The core question for any fund manager choosing between Luxembourg and Cayman is: where are your investors, and do you need EU regulatory passporting? The answer almost always determines the right domicile.
Side-by-Side Comparison
| Dimension | Luxembourg | Cayman Islands |
|---|---|---|
| Regulatory Framework | ||
| Regulator | Commission de Surveillance du Secteur Financier (CSSF) | Cayman Islands Monetary Authority (CIMA) |
| Legal System | EU / Luxembourg civil law | English common law |
| EU Membership | Full EU member — access to EU passporting regimes | Not EU — no UCITS or AIFMD passport |
| FATF Status | Full FATF member; OECD whitelisted | FATF member; removed from grey list 2023 |
| Regulatory Complexity | High — EU regulatory overlay; AIFMD, MiFID II, EMIR | Lower — CIMA-specific regulation; lighter touch for many vehicles |
| Setup Timeline | 3–6 months for regulated funds (CSSF approval required) | 4–8 weeks for registered funds; faster for some vehicles |
| Fund Vehicles | ||
| Regulated Retail Funds | UCITS — world standard for retail cross-border distribution | Not available (no EU regulatory passport) |
| Regulated AIFs | AIFMD-compliant AIFs — RAIF, SIF, SICAR, Part II UCI | CIMA-regulated funds — registered, administered, licensed |
| Unregulated/Lightly Regulated | RAIF (Reserved AIF) — supervised via AIFM, not CSSF directly | Registered Fund, Administered Fund, LMAF — flexible and fast |
| Private Equity Vehicle | SCSp (Special Limited Partnership) — widely used | Exempted Limited Partnership (ELP) — global standard |
| Hedge Fund Vehicle | SIF or RAIF used; less common globally | Exempted Company or ELP — dominant globally |
| UCITS | Dominant — Luxembourg hosts more UCITS than any other jurisdiction | Not applicable |
| Distribution & Investor Access | ||
| EU Distribution Passport | Full UCITS and AIFMD marketing passport — 27 EU member states | No EU passport; national private placement rules apply |
| UK Distribution | Post-Brexit via UK NPPR or recognition regime | UK NPPR for AIF managers |
| US Investors | Possible; some complexity for US taxable investors | Standard — Cayman structures widely used by US institutional LPs |
| Asian Investors | Access via distribution agreements | Widely accepted by Asian institutional investors; Cayman standard |
| Retail Investors | Yes — via UCITS and other regulated product wrappers | Generally not — institutional/professional investor focus |
| Costs & Ongoing Obligations | ||
| Setup Cost | Higher — legal, CSSF fees, depositary, AIFM costs | Lower for unregulated vehicles; CIMA registration fees modest |
| Annual Operating Cost | Higher — depositary requirement, CSSF annual fees, AIFMD compliance | Lower for many structures; no depositary requirement for most vehicles |
| Depositary Requirement | Required for UCITS and AIFMD AIFs | Not required for most Cayman fund vehicles |
| Audit Requirement | Required for regulated structures | Required for CIMA-registered funds |
| Tax on Fund | Taxe d'abonnement (0.01%–0.05% p.a. on NAV for most vehicles) | Zero — no fund-level tax in Cayman |
| Professional Services Ecosystem | ||
| Law Firms | Allen & Overy, Arendt, Elvinger Hoss, Linklaters, Clifford Chance + offshore firms with Luxembourg desks | Appleby, Maples, Ogier, Walkers, Mourant, Carey Olsen |
| Fund Administrators | Very large — State Street, BNY Mellon, Northern Trust, Calastone, IQ-EQ + many | Extremely large — same firms plus many Cayman specialists |
| Depositary Banks | All major global custodians present; depositary market highly developed | Not required for most vehicles |
| Audit Firms | All Big 4 + mid-tier | All Big 4 + mid-tier; PwC and KPMG dominant for funds |
Use Case Guide
UCITS is an EU-regulated product framework and the Luxembourg UCITS passport is the global standard for cross-border retail fund distribution.

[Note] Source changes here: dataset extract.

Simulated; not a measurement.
{"material": "amorphous As₂₂Ge₁₅Se₄₄Te₁₉", "family": "selector and phase-change alloys", "design": {"base": "Se", "second": "As", "second_percent": 22, "third": "Ge", "third_percent": 15, "fourth": "Te", "fourth_percent": 19}, "nominal_atomic_percent": {"As": 22.0, "Ge": 15.0, "Se": 44.0, "Te": 19.0}, "method": "A learned potential (a NEP) cooled 6 melts of about 100 atoms (starting temperature 1200 K) at 0.7 K/ps, under 0.3 GPa, and another, PET-MAD, annealed them. r²SCAN+rVV10 then relaxed each glass's atoms and volume at 0 K. The melts were cooled under a load, which was chosen to bring six trial glasses near their measured densities. So fast a quench leaves more disorder than a real glass has, and the composition may really crystallise or unmix. VASP then calculated the cells in r²SCAN+rVV10 at one k-point, without spin. A cell counts as relaxed if no force is over 0.15 eV/Å. A learned potential proposes how the ions follow a strain or a field, and directions in which it slides are pinned. That can leave one cell's modulus a fifth too high. The moduli are Voigt's averages, an upper bound. Neighbours are counted within 0.4 Å of the sum of their covalent radii but not across four-membered rings, and their means are over the atoms. The mean bond length averages each kind of bond's median. The formation energy is from the elements' crystals and molecules, whose runs had their own cutoff and k-meshes, with no correction. The electrons' responses are plain r²SCAN's. The spectrum is of independent electrons on a finer mesh, with the empty bands raised by HSE06's shift. Tauc's line is fitted where α is 100,000 to 400,000 per cm. The index is at 1550 nm, from that spectrum alone. The index leaves out the defects' absorption, below the Tauc gap or under 0.25 eV in r²SCAN. A nearly gapless cell's index can be a fifth from the others'.", "check_against_measurements": {"summary": "Against measurements on chalcogenide films and glasses, this method's mean error, and its root-mean-square error in a change, were: density 3% low and 4% (32 cases, and 1 with no value); Young's modulus 14% low and 20% (32 cases); index 7% high and 11% (18 cases); dielectric constant κ 4% high and 24% (8 cases, and 2 with no value); Tauc gap 22% low and 29% (27 cases). Over amorphous materials of all sorts, they were 1% high and 2% for 50 bond lengths, and 1% high and 13% for 53 coordination numbers. Between like materials the Tauc gap did no better than predicting no change. There were too few cases to judge dielectric constant κ. No formation energy or thermal conductivity was compared.", "properties": {"density": {"bar": "met", "least_change_taken_as_resolved": "10%"}, "Young's modulus": {"bar": "missed, with an error in a change of 20%, against a bar of 13% and 44% for predicting no change", "least_change_taken_as_resolved": "22%"}, "refractive index": {"bar": "missed, with an error in a change of 11%, against a bar of 3.5% and 22% for predicting no change", "least_change_taken_as_resolved": "13%"}, "mean bond length": {"bar": "missed, with an error in a change of 2.7% among films, against a bar of 2% and 22% for predicting no change", "least_change_taken_as_resolved": "4%"}, "mean coordination number": {"bar": "missed, with an error in a change of 13% (15% among films), against a bar of 10% and 69% for predicting no change", "least_change_taken_as_resolved": "17%"}}, "failed": {"Tauc gap, between like materials": "an error in a change of 29%, against a bar of 9% and 24% for predicting no change"}}, "remarks": ["Tauc's line is fitted to the cells' mean r²SCAN spectrum of independent electrons, raised by that much, where α is 100,000 to 400,000 cm⁻¹."], "density_g_per_cm3": {"mean": 4.59, "standard_error": 0.028, "cells": 6}, "youngs_modulus_gpa": {"mean": 14.996, "standard_error": 0.677, "cells": 6}, "refractive_index": {"mean": 2.965, "standard_error": 0.037, "cells": 4}, "static_dielectric_constant": {"mean": 12.07, "standard_error": 0.52, "cells": 4}, "tauc_gap_ev": {"mean": 1.236, "standard_error": 0.056, "cells": 4}, "mean_coordination": {"mean": 2.537, "standard_error": 0.006, "cells": 6}, "mean_bond_length_angstrom": {"mean": 2.476, "standard_error": 0.002, "cells": 6}, "formation_energy_ev_per_atom": {"mean": -0.061, "standard_error": 0.001, "cells": 6}, "reuss_lower_bound_on_youngs_modulus_gpa": 12.526, "neighbours": {"As": {"As": {"number": 0.545, "median_distance_angstrom": 2.506}, "Ge": {"number": 0.167, "median_distance_angstrom": 2.48}, "Se": {"number": 1.606, "median_distance_angstrom": 2.425}, "Te": {"number": 0.674, "median_distance_angstrom": 2.654}}, "Ge": {"As": {"number": 0.244, "median_distance_angstrom": 2.48}, "Ge": {"number": 0.044, "median_distance_angstrom": 2.48}, "Se": {"number": 3.089, "median_distance_angstrom": 2.382}, "Te": {"number": 0.589, "median_distance_angstrom": 2.605}}, "Se": {"As": {"number": 0.803, "median_distance_angstrom": 2.425}, "Ge": {"number": 1.053, "median_distance_angstrom": 2.382}, "Se": {"number": 0.023, "median_distance_angstrom": 2.352}, "Te": {"number": 0.133, "median_distance_angstrom": 2.573}}, "Te": {"As": {"number": 0.781, "median_distance_angstrom": 2.654}, "Ge": {"number": 0.465, "median_distance_angstrom": 2.605}, "Se": {"number": 0.307, "median_distance_angstrom": 2.573}, "Te": {"number": 0.544, "median_distance_angstrom": 2.791}}}, "spectrum": {"note": "Near and below the gap it includes the defect states that so fast a quench leaves.", "photon_energy_ev": [0.2, 0.7, 1.2, 1.7, 2.2, 2.7, 3.2, 3.7, 4.2], "epsilon_2": [0.0, 0.0, 0.146, 2.151, 4.93, 7.397, 8.647, 9.01, 8.78]}, "notes_on_the_results": {"remarks": ["HSE06's highest filled and lowest empty levels at Γ, which may be a defect's, lie 1.12, 1.39, 1.66, 1.23 eV apart in the cells. It puts the six levels on each side of the gap 0.47 eV further apart, on average, than r²SCAN does.", "The cells' own indices are 2.980, 3.026, 2.855, 2.995, and those cells' mean density is 4.582 g/cm³."]}, "run_times": ["melt and quench on a learned NEP in LAMMPS, and an anneal on PET-MAD-S 1.6, 6 runs (100 atoms): 754 to 1,380 s each on 4 vCPUs (AMD EPYC).", "r²SCAN+rVV10 relaxation in VASP, 6 runs (100 atoms): 499 to 1,626 s each on 16 vCPUs (AMD EPYC).", "r²SCAN response to a field in VASP, 4 runs (100 atoms): 1,269 to 2,968 s each on 16 vCPUs (AMD EPYC, Intel Xeon).", "r²SCAN+rVV10 force constants in VASP, 4 runs (100 atoms): 505 to 606 s each on 16 vCPUs (AMD EPYC, Intel Xeon).", "r²SCAN+rVV10 elastic constants in VASP, 6 runs (100 atoms): 985 to 1,586 s each on 16 vCPUs (AMD EPYC, Intel Xeon).", "HSE06 levels in VASP, 4 runs (100 atoms): 171 to 206 s each on 16 vCPUs (AMD EPYC, Intel Xeon).", "r²SCAN optical spectrum in VASP, 4 runs (100 atoms): 473 to 703 s each on 16 vCPUs (AMD EPYC, Intel Xeon)."]}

Cayman simply cannot replicate UCITS passporting rights. Any manager seeking to distribute a regulated fund to retail investors across the EU — or to access the large pool of UCITS-eligible institutional mandates — must use Luxembourg or another EU domicile.
For hedge funds raising capital from US, Asian, Middle Eastern and other non-EU institutional investors, the Cayman exempted company or exempted limited partnership remains the global standard. Speed of setup, low cost, no depositary requirement, zero fund-level tax and institutional LP familiarity make Cayman the default. Luxembourg SIF or RAIF structures are used by hedge funds seeking EU distribution, but at significantly higher cost and complexity.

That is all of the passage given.